You have to reach .500 before that`s possible, and the Hawks did it for the first time this season with the victory, their fifth straight in the Stadium and seventh in the last eight games. Their 16-16-4 record lifted them into a first-place tie with St. Louis in the Norris Division, where being .500 is almost as good as being among the Fortune 500.
”We`ve been close a couple of times on the road and couldn`t get there,” said Secord. ”We`ve been working toward it. Just getting there has to give us some sort of confidence.”
The way the Hawks buried the Penguins should give them even more. Murray, punching in a nice feed from Bill Watson with the game only 56 seconds old, helped the Hawks jump on the visitors at the start. They eventually extended their lead to 4-1 with the second period in only its third minute and never let the game get closer than two goals the rest of the way.
”We had been playing pretty decent,” said Pittsburgh coach Bob Berry.
”We know coming into this building you have to be ready, and we weren`t for the first 15 minutes or so. We finally did pull together a little better in the end.”
The Penguins had demolished the Blues 8-4 in St. Louis on New Year`s Eve when Lemieux, last season`s NHL Rookie of the Year, scored four goals and two assists to move into the No. 2 spot among league scorers with 66 points in 37 games.
Furthermore, Lemieux had been the dominant player for the Penguins in their two earlier games against the Hawks–a 5-5 tie in the Stadium and a 3-1 victory in Pittsburgh. ”We wanted some size out there against Mario, because if he gets position on a smaller guy he can really hurt you,” said Hawk assistant coach Roger Neilson.
Lemieux (6 feet 4 inches, 200 pounds) was without veteran linemate Terry Ruskowski, who injured his hand in a fight in St. Louis.
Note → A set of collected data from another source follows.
Simulation summary

| crystal | symmetry | case | functional | remark | result | measured |
|---|---|---|---|---|---|---|
| Ba4RuSi | P4/nmm | wavelength: 633, thickness: 10 | r²SCAN | - | mean absorption cross section per unit volume of a small sphere in water at wavelengths from 400 to 700 nm 35.2 μm² per μm³; mean absorption cross section per unit volume of a small sphere in water at wavelengths from 700 to 1350 nm 10.0 μm² per μm³; avg. imaginary dielectric constant from band-to-band transitions (800–2500 nm) 24.4 | - |
| monoclinic MnO12V5 | No. 13 | - | r²SCAN+U | - | lowest optical phonon frequency ω_opt(Γ) 72 cm^-1 | - |
| monoclinic ordered Cs2Hg1.5Zn1.5GeSe6 | No. 15 | - | r²SCAN | - | bulk modulus K 27 GPa | - |
| monoclinic CaMoO6SrV | No. 7 | - | r²SCAN | - | maximum local moment m_max 1.40 μ_B; spontaneous magnetization 0.00 T; E(lowest non-FM order) − E(FM) -154 meV per magnetic atom | - |
| Hf2O | P-31m | (11-22) surface | PBEsol | - | surface energy per unit area 2.04 J/m2 | - |
| NiAl3 | Pnma | - | r²SCAN | - | ΔEf -0.41 eV per atom | formation enthalpy = -150.6 kJ/mol (orthorhombic, 298 K) |
| BaGa2Al2 | I4/mmm | (110) surface | r²SCAN | - | surface energy per unit area 0.91 J/m2 | - |
| rhombohedral Bi2CsTe6Y7 | No. 166 | - | r²SCAN+rVV10 | - | shear elastic modulus 26 GPa; Young's modulus 67 GPa | - |
| AgCuZnAlS4 | I-4 | - | r²SCAN+rVV10 | the magnetic order is undecided | net magnetic moment μ 0.00 μB/atom | - |
| tetragonal NbO4Si | No. 141 | temperature: 300 | r²SCAN | without scattering by spins | phonon thermal conductivity κph in the direction where it is highest, from the Boltzmann equation with r2SCAN at 300 K 27.90 W/(m·K); r2SCAN-BTE orientationally averaged lattice thermal conductivity at 300 K in the isotopically pure limit 21.25 W/(m·K); aa component of the lattice thermal conductivity tensor at 300 K (BTE with r2SCAN force constants) 17.84 W/(m·K); κ_lat,b (300 K, BTE, r2SCAN) 17.84 W/(m·K); r2SCAN BTE lattice thermal conductivity along c at 300 K 27.90 W/(m·K) | - |
| cubic Li2PdSi | No. 216 | - | r²SCAN | - | ΔEf -0.54 eV per atom | - |
| orthorhombic germanium monosulfide (GeS) | No. 63 | - | r²SCAN+D4 | - | ΔEf -0.28 eV per atom | GeS (orthorhombic, Pnma): formation enthalpy = -69 kJ/mol, or -0.358 eV/atom |
| monoclinic Al3Be2Mn2Rh5Se16 | No. 3 | - | r²SCAN | - | shear elastic modulus 41 GPa; Young's modulus 107 GPa | - |
| rock-salt PbSe | Fm-3m | - | HSE06 with spin-orbit coupling where it matters, averaged at 300 K | - | direction-averaged hole mass from HSE06 0.07 m0 | hole mass = 0.34 m_e (300 K) |
| cubic double perovskite barium magnesium tungstate | - | - | r²SCAN | - | net magnetic moment μ 0.00 μB/atom | - |
| hexagonal K3LiTe | No. 187 | - | r²SCAN | - | shear elastic modulus 4 GPa; Young's modulus 10 GPa | - |
| Hf6Al7 | R-3m | (01-12) surface | r²SCAN | - | vacuum work function 3.94 eV | - |
| tetragonal AgAlGeSe4 | No. 82 | - | r²SCAN | - | average volume per atom 25.5 A^3/atom | - |
| monoclinic Be2ClF7 | No. 9 | (010) slab | r²SCAN+rVV10 | - | ionization potential 9.37 eV | - |
| tetragonal Ni2Si2U | No. 139 | - | r²SCAN, from the optical spectrum | - | intraband plasma energy ħω_p 3.34 eV | - |
| hexagonal chromium diboride (CrB2) | No. 194 | (11-20) slab, treated as non-magnetic | r²SCAN | - | surface energy per unit area 3.00 J/m2 | - |
| CdSb2Se2S2 | Pnma | - | r²SCAN+D4 | - | net magnetic moment μ 0.00 μB/atom | - |
| CuTaSe2 | P63mc | - | r²SCAN | - | ρ 8.95 g/cm^3; formation energy with respect to competing phases 111 meV/atom; cohesive energy of the solid 4.82 eV per atom | - |
| KGaTe2 | I4/mcm | - | r²SCAN+rVV10 | - | lowest optical phonon frequency ω_opt(Γ) 63 cm^-1; highest zone-centre phonon wavenumber with the longitudinal-optical (LO) correction 229 cm^-1 | - |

Most of the night, the 20-year-old center had to battle his way through the Hawks` burliest defensemen, Behn Wilson and Jerome Dupont, as well as Troy Murray`s tough checking line.
”He was our whole objective,” said Murray. ”But sometimes against a line like his, you get your chances because they`re concentrating so much on scoring. You just have to turn it up the ice in a hurry.”
Troy`s third goal, an empty-netter, came with four seconds left. The last time the Hawks had two players with hat tricks in the same game was Feb. 18, 1968, when Stan Mikita and Ken Wharram did it against Detroit.